▶ **DOCUMENT SECTION**
The Scheme lays out its saga via prolonged interviews with Dawkins, which inevitably slants the material in his favor. Since Dawkins often undersells his somewhat shadier practices, that bias is occasionally frustrating, leaving the documentary feeling less than wholly reliable—an issue compounded by unnecessary and chintzy dramatic recreations starring Dawkins himself. Nonetheless, neither shortcoming is enough to interfere with the film’s lucid recount of the ensuing ordeal, which was instigated by Dawkins’ central business plan: to pay college players under the table in order to steer them to certain schools, all in the hopes that when they eventually turned pro, they’d repay the favor by signing with Dawkins’ L.O.Y.D. Management. Cash envelopes also went to college basketball coaches, in what was basically a system in which kids were the targets, and beneficiaries, of bidding wars between the country’s elite programs and agencies.

▶ **YOUR INSTRUCTIONS**
According to the review of The Scheme, what is the name of the management company that Dawkins hoped the players would sign with once they turned pro?

▶ **DATA SHOWN**

- an O vacancy near the interface of amorphous HfO2 on amorphous InGaZn4O7

They can include metastable forms and reference structures, such as a clean host or a free molecule. Learned potentials proposed many of the starting structures, and made any amorphous part.

A periodic cell (Ga11Hf40In11N2O154Zn44, charge +1, net moment 1 μB), relaxed in HSE06:
262
Lattice="11 0 0 0 11 0 0 0 26.5684" pbc="T T T"
O 4.388 8.556 0.013
O 10.924 7.066 0.517
O 2.944 6.406 0.571
In 1.441 2.502 0.82
O 6.737 8.892 0.869
O 9.686 9.441 0.864
Zn 7.313 7.032 1.045
Zn 0.091 10.769 1.004
O 1.851 9.945 1.219
O 6.13 5.48 1.302
Zn 2.819 8.324 1.269
Zn 5.879 1.709 1.388
O 1.294 4.457 1.419
O 5.141 10.899 1.457
In 7.941 10.419 1.555
Zn 4.361 5.944 1.918
Zn 3.284 0.013 2.04
O 10.825 1.526 1.999
Zn 10.129 7.85 2.157
O 7.756 1.332 2.291
O 2.561 1.785 2.432
Zn 5.487 9.095 2.438
O 5.317 3.123 2.563
O 8.838 4.004 2.628
Zn 6.848 4.239 2.661
O 8.394 7.143 2.741
Ga 9.25 2.246 2.762
O 4.136 7.778 2.753
Zn 1.43 5.108 3.185
O 7.005 9.845 3.548
O 3.409 5.381 3.591
O 0.072 6.432 3.634
Zn 0.926 1.734 3.717
In 3.671 3.113 3.719
O 10.216 9.086 3.902
O 3.923 10.524 3.905
In 8.985 5.577 4.044
Zn 5.731 0.144 4.352
O 1.663 3.442 4.368
Zn 8.177 8.555 4.401
O 9.886 1.735 4.499
Ga 3.57 7.067 4.453
O 7.032 4.687 4.581
O 2.139 8.313 4.649
Ga 0.351 7.867 4.764
Zn 10.075 10.809 4.825
O 4.905 1.991 5.084
Ga 2.712 10.02 5.131
O 1.229 0.257 5.176
Zn 6.284 3.238 5.557
O 8.127 7.024 5.612
O 4.96 7.354 5.588
O 9.95 4.814 5.776
Zn 0.97 4.53 5.868
Zn 6.368 6.055 5.85
Zn 9.489 2.919 6.091
O 8.933 10.171 6.24
O 2.244 5.886 6.341
O 6.053 10.753 6.309
O 10.921 7.772 6.525
Zn 5.374 8.908 6.669
Zn 4.559 1.057 6.762
Ga 1.065 1.265 6.762
O 7.75 2.221 6.8
O 3.499 9.801 6.794
O 0.354 2.927 6.935
Ga 7.705 0.289 7
O 5.47 4.548 6.963
In 9.369 6.375 7.2
Zn 3.693 5.188 7.441
O 2.732 1.175 7.554
Zn 10.323 9.366 7.578
O 10.884 0.295 7.794
Zn 1.548 7.121 7.773
O 7.904 5.159 8.233
O 6.308 8.079 8.242
O 5.222 1.918 8.447
In 6.691 3.424 8.436
Ga 2.651 10.367 8.428
O 10.965 5.806 8.601
O 1.392 8.951 8.597
Zn 0.623 3.962 8.668
O 2.607 4.082 8.835
O 9.352 7.982 8.839
O 7.549 10.899 8.798
O 3.363 6.784 8.873
Zn 3.312 2.31 9.15
Zn 4.564 8.221 9.305
Zn 5.792 0.37 9.448
Ga 0.07 0.914 9.539
In 6.683 6.268 9.475
O 4.17 10.107 9.558
In 7.773 9.06 9.695
O 1.807 0.311 9.873
O 10.892 2.655 9.885
O 5.297 4.767 10.019
Ga 10.128 6.501 10.145
In 3.268 5.39 10.419
O 7.355 3.044 10.518
O 10.183 10.653 10.534
In 0.81 9.341 10.585
O 5.928 7.8 10.71
O 8.323 6.308 10.867
O 3.839 2.084 11.014
O 0.256 7.487 11.21
Zn 5.436 3.306 11.336
O 5.994 0.31 11.379
O 10.422 4.957 11.375
Zn 8.574 4.344 11.451
Zn 0.402 3.334 11.609
In 3.884 10.959 11.627
O 8.091 9.212 11.738
Zn 7.443 1.628 11.786
O 2.176 4.437 11.932
O 3.799 6.571 12.185
O 2.049 9.929 12.17
Zn 9.378 10.749 12.254
Ga 5.349 7.54 12.414
Zn 2.725 2.508 12.519
Zn 8.315 7.46 12.535
Zn 0.22 6.036 12.81
Zn 2.787 8.269 12.784
O 4.651 9.201 12.891
Zn 6.707 10.245 12.884
O 0.829 2.045 12.998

▶ **RESPONSE BOX**
L.O.Y.D. Management